Rumi: When sorrow visits your heart
Rumi offers a beautiful way to think about sadness
When we're feeling down, Jalaluddin Rumi offers a comforting thought:
When sorrow visits your heart
It is preparing you for happiness;
A violent storm of despair
Clears space for new joy
In Persian:
فکر غم گر راه شادی می زند
کارساز های شادی می کتد
خانه می روبد به تندی او زیر
تا در آید شادی نو ز اصل خیر
Thoughts as guests of the heart
In the lines before this, Rumi describes the heart as an inn, with thoughts coming and going as guests:
Each day, in every moment, a thought makes its way to your heart;
It reaches you as an honored guest,
So think of each thought as if it were a person, O soul…
In Persian:
هر دمی فکری چو مهمان عزیز
آید اندر سینهات هر روز نیز
فکر را ای جان به جای شخص دان
...
Notes
- This is from Rumi's great poem, the Masnavi. The translation is my own.

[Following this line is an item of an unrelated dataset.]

First-principles data

When tetragonal silver manganese tin sulfide (Ag2MnSnS4) (space group #121) (+2% equibiaxial strain in (001)) is calculated with revPBE (remark: doubtful), the D(E) averaged from about 0.2 eV below to about 0.2 eV above EF is 0.065 states/eV per atom and the spin polarization ratio near the Fermi energy is 18.90 %. We ran GFN1-xTB (tight binding) on hexagonal TiSSe (space group #187) (in the MoSSe lattice) (remark: doubtful: it relaxed to a cell whose proportions differ from the given one's by over 8%) and found that its D(E) averaged from about 0.2 eV below to about 0.2 eV above EF is 0.402 states/eV per atom. When cubic manganese nickel nitride (Mn3NiN) (space group #221) (uniaxial strain ∥ [001]: +1.5%) is calculated with PBEsol (remark: doubtful), the D(E) averaged from about 0.2 eV below to about 0.2 eV above EF is 0.995 states/eV per atom. When LuAuSn (space group F-43m) (at 3 GPa) is calculated with PBEsol, the D(E) averaged from about 0.2 eV below to about 0.2 eV above EF is 0.064 states/eV per atom. We ran r2SCAN on orthorhombic titanium niobium silicide (TiNbSi4) (space group #22) (uniaxial strain ∥ [100]: +1.6%, transverse dimensions constant) and found that its D(E) averaged from about 0.2 eV below to about 0.2 eV above EF is 0.236 states/eV per atom. We ran PBE on hexagonal Sc-Tl-Bi compound Sc2TlBi3 (space group #187) and found that its D(E) averaged from about 0.2 eV below to about 0.2 eV above EF is 0.678 states/eV per atom. We ran PBEsol on face-centered cubic Ru and found that its D(E) averaged from about 0.2 eV below to about 0.2 eV above EF is 1.049 states/eV per atom, its mean Fermi speed is 6.948 10⁵ m/s, its VRH shear modulus G is 208.1 GPa, its VRH-averaged elastic modulus E is 518.2 GPa, its elastic stiffness constant C11 is 523.6 GPa and its elastic stiffness constant C44 is 273.4 GPa. When Ru (P63/mmc) is measured, the Young's modulus is 411.88 GPa. When Ru (hcp, P63/mmc) is measured, the shear modulus is 173 GPa. When hexagonal Ni-In compound NiIn3 (space group #194) is calculated with PBEsol, the D(E) averaged from about 0.2 eV below to about 0.2 eV above EF is 0.523 states/eV per atom and the relative energy vs. the Immm polymorph is 167.6 meV atom⁻¹. When CuCo2Ni (space group Pmm2) is calculated with r2SCAN, the D(E) averaged from about 0.2 eV below to about 0.2 eV above EF is 0.885 states/eV per atom, the mean Fermi speed is 2.998 10⁵ m/s, the spin polarization ratio near the Fermi energy is -65.69 % and the largest local magnetic moment (spin contribution) is 1.957 μB. When monoclinic ordered PtGe0.25Si0.75 (space group #6) (uniaxial strain ∥ [010]: -0.5%) is calculated with WC, the D(E) averaged from about 0.2 eV below to about 0.2 eV above EF is 0.231 states/eV per atom. We ran PBEsol on monoclinic Ni-Sn compound Ni3Sn4 (space group #12) (+1.6% equibiaxial strain in (010)) and found that its D(E) averaged from about 0.2 eV below to about 0.2 eV above EF is 0.398 states/eV per atom, its E_strain is 4.555 meV atom⁻¹ and its mean in-plane normal stress in the tension-positive convention is 2.598 GPa. When tetragonal Hf-Pt-Cu compound Hf2PtCu (space group #123) is calculated with r2SCAN+SOC (remark: doubtful), the D(E) averaged from about 0.2 eV below to about 0.2 eV above EF is 0.744 states/eV per atom. When cubic NbC (-0.8% equibiaxial strain in (001)) is calculated with LDA, the D(E) averaged from about 0.2 eV below to about 0.2 eV above EF is 0.352 states/eV per atom, the mean Fermi speed is 8.318 10⁵ m/s, the E_strain is 3.780 meV atom⁻¹ and the mean in-plane normal stress in the tension-positive convention is -6.918 GPa. When trigonal GaTaCGe (space group #156) (+2% equibiaxial strain in (0001)) is calculated with PBEsol, the D(E) averaged from about 0.2 eV below to about 0.2 eV above EF is 0.458 states/eV per atom. We ran r2SCAN+D3(BJ) on Sn5Ge3 (space group Cm) (Cm order with 38% unlike pairs) and found that its D(E) averaged from about 0.2 eV below to about 0.2 eV above EF is 0.091 states/eV per atom. We ran LDA on tetragonal scandium aluminum antimonide (ScAlSb2) (space group #123) and found that its D(E) averaged from about 0.2 eV below to about 0.2 eV above EF is 0.395 states/eV per atom and its mean Fermi speed is 5.668 10⁵ m/s. When WMo (space group Cmmm) is calculated with LDA, the D(E) averaged from about 0.2 eV below to about 0.2 eV above EF is 0.547 states/eV per atom and the mean Fermi speed is 7.903 10⁵ m/s. We ran LDA on hexagonal InB3N4 (space group #187) and found that its D(E) averaged from about 0.2 eV below to about 0.2 eV above EF is 0.075 states/eV per atom. We ran PBEsol on rhombohedral manganese iridium mercury germanide (Mn2Ir4HgGe) (space group #166) and found that its D(E) averaged from about 0.2 eV below to about 0.2 eV above EF is 0.599 states/eV per atom, its spin polarization ratio near the Fermi energy is 87.02 % and its largest local magnetic moment (spin contribution) is 3.430 μB. When fcc La (space group Fm-3m) is calculated with PBE, the D(E) averaged from about 0.2 eV below to about 0.2 eV above EF is 1.788 states/eV per atom, the mean Fermi speed is 4.131 10⁵ m/s, the VRH shear modulus G is 13.27 GPa, the VRH-averaged elastic modulus E is 34.19 GPa, the elastic stiffness constant C11 is 37.35 GPa and the elastic stiffness constant C12 is 21.64 GPa. Experimentally, it has a C11 of 34.5 GPa (fcc, single crystal, 298 K, metastable fcc phase) and a C12 of 20.4 GPa (fcc, single crystal, 298 K, metastable fcc phase). Experimentally, La (A3 (hexagonal), P63/mmc) has a Young's modulus of 38.44 GPa. Experimentally, La (dhcp, P63/mmc) has a shear modulus of 14.9 GPa. We ran revPBE on rhombohedral hafnium tantalum carbide (HfTaC2) (space group #166) and found that its D(E) averaged from about 0.2 eV below to about 0.2 eV above EF is 0.282 states/eV per atom and its mean Fermi speed is 7.392 10⁵ m/s. When PtPdTe2S2 (space group Pm) (+1.6% biaxial strain in the (001) plane) is calculated with optB88-vdW, the D(E) averaged from about 0.2 eV below to about 0.2 eV above EF is 0.353 states/eV per atom, the E_strain is 2.842 meV atom⁻¹ and the mean in-plane normal stress in the tension-positive convention is 1.469 GPa. When tetragonal CaTiB4C4 (space group #83) (-3% equibiaxial strain in (001)) is calculated with vdW-DF, the D(E) averaged from about 0.2 eV below to about 0.2 eV above EF is 0.141 states/eV per atom. When La2AuZn (space group P4/mmm) (+1.6% biaxial strain in the (001) plane) is calculated with PBE, the D(E) averaged from about 0.2 eV below to about 0.2 eV above EF is 0.965 states/eV per atom and the mean in-plane normal stress in the tension-positive convention is 1.239 GPa. When cubic La-Pb compound LaPb3 (space group #221) is calculated with r2SCAN, the D(E) averaged from about 0.2 eV below to about 0.2 eV above EF is 0.637 states/eV per atom, the VRH shear modulus G is 20.97 GPa, the VRH-averaged elastic modulus E is 55.46 GPa, the elastic stiffness constant C11 is 70.54 GPa, the elastic stiffness constant C12 is 42.72 GPa and the elastic stiffness constant C44 is 27.62 GPa. We ran PBEsol on cubic cesium molybdenum hydride (CsMoH3) (space group #221) (remark: doubtful) and found that its D(E) averaged from about 0.2 eV below to about 0.2 eV above EF is 0.380 states/eV per atom and its spin polarization ratio near the Fermi energy is -26.78 %. When orthorhombic Ti2TaNi2PdGe3 (space group #38) (+1.5% equibiaxial strain in (001)) is calculated with PBEsol (remark: doubtful: the average over energy may be far from the value at the Fermi level itself, and can even change the other way), the D(E) averaged from about 0.2 eV below to about 0.2 eV above EF is 0.541 states/eV per atom. When cubic Nb-Co compound NbCo (space group #221) is calculated with LDA, the D(E) averaged from about 0.2 eV below to about 0.2 eV above EF is 1.686 states/eV per atom, the mean Fermi speed is 3.509 10⁵ m/s and the largest local magnetic moment (spin contribution) is 0.000 μB. When trigonal niobium platinum selenide (NbPt2Se6) (space group #164) (+3.6% shear, axes [1-100] and [0001]) is calculated with rev-vdW-DF2, the D(E) averaged from about 0.2 eV below to about 0.2 eV above EF is 0.374 states/eV per atom, the E_strain is 1.807 meV atom⁻¹ and the shearing stress (τ) is 0.710 GPa. We ran rev-vdW-DF2 on a sheet of GeSc2Se2Te2 (-1% biaxial strain in its plane) and found that its D(E) averaged from about 0.2 eV below to about 0.2 eV above EF is 0.287 states/eV per atom, its E_strain is 1.445 meV atom⁻¹ and its average in-plane stress σ2D (+ tensile, − compressive) is -1.244 N/m. We ran LDA on trigonal K2Pb2CS (space group #156) and found that its D(E) averaged from about 0.2 eV below to about 0.2 eV above EF is 0.787 states/eV per atom. We ran r2SCAN+rVV10 on rhombohedral Zr-Mo-Ga-Sn compound Zr3Mo3GaSn (space group #146) (pressure: 3 GPa) and found that its D(E) averaged from about 0.2 eV below to about 0.2 eV above EF is 1.016 states/eV per atom.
K); lattice thermal conductivity along c at 300 K by the Boltzmann equation in r2SCAN 0.74 W/(m K); mean lattice thermal conductivity with one isotope of each element at 300 K by the Boltzmann equation in r2SCAN 0.72 W/(m K); lattice thermal conductivity in its best direction at 300 K by the Boltzmann equation in r2SCAN 0.76 W/(m K)	-
Sc2SO6	P212121	r2SCAN	-	lattice thermal conductivity along a at 300 K by the Boltzmann equation in r2SCAN 5.51 W/(m K); lattice thermal conductivity along b at 300 K by the Boltzmann equation in r2SCAN 4.95 W/(m K); lattice thermal conductivity along c at 300 K by the Boltzmann equation in r2SCAN 5.38 W/(m K); free path beyond which half of the heat is carried at 300 K by the Boltzmann equation in r2SCAN 30.0 nm; mean lattice thermal conductivity with one isotope of each element at 300 K by the Boltzmann equation in r2SCAN 5.29 W/(m K); share of the heat-carrying phonons' scattering that is by four-phonon collisions at 300 K by the Boltzmann equation in r2SCAN 3.1 %	-
NiPbF6	R-3, No. 148	r2SCAN	without scattering by spins	lattice thermal conductivity along a at 300 K by the Boltzmann equation in r2SCAN 4.62 W/(m K); lattice thermal conductivity along b at 300 K by the Boltzmann equation in r2SCAN 4.62 W/(m K); lattice thermal conductivity along c at 300 K by the Boltzmann equation in r2SCAN 6.72 W/(m K); mean lattice thermal conductivity with one isotope of each element at 300 K by the Boltzmann equation in r2SCAN 5.32 W/(m K); lattice thermal conductivity in its best direction at 300 K by the Boltzmann equation in r2SCAN 6.72 W/(m K)	-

- I adjusted the wording a bit in the translation, but the meaning is consistent. In the Persian, Rumi describes sadness as a guest who furiously clears out a house so that a new visitor - happiness - can enter. I replaced this with a metaphor from later in the text, where Rumi describes sorrow as a force that scatters the old leaves from the heart's branch, so new leaves can grow:
می فشاند برگ زرد از شاخ دل
تا بروید برگ سبز متصل - (This post is about daily emotional highs and lows, and is not meant as advice for dealing with mental illness.)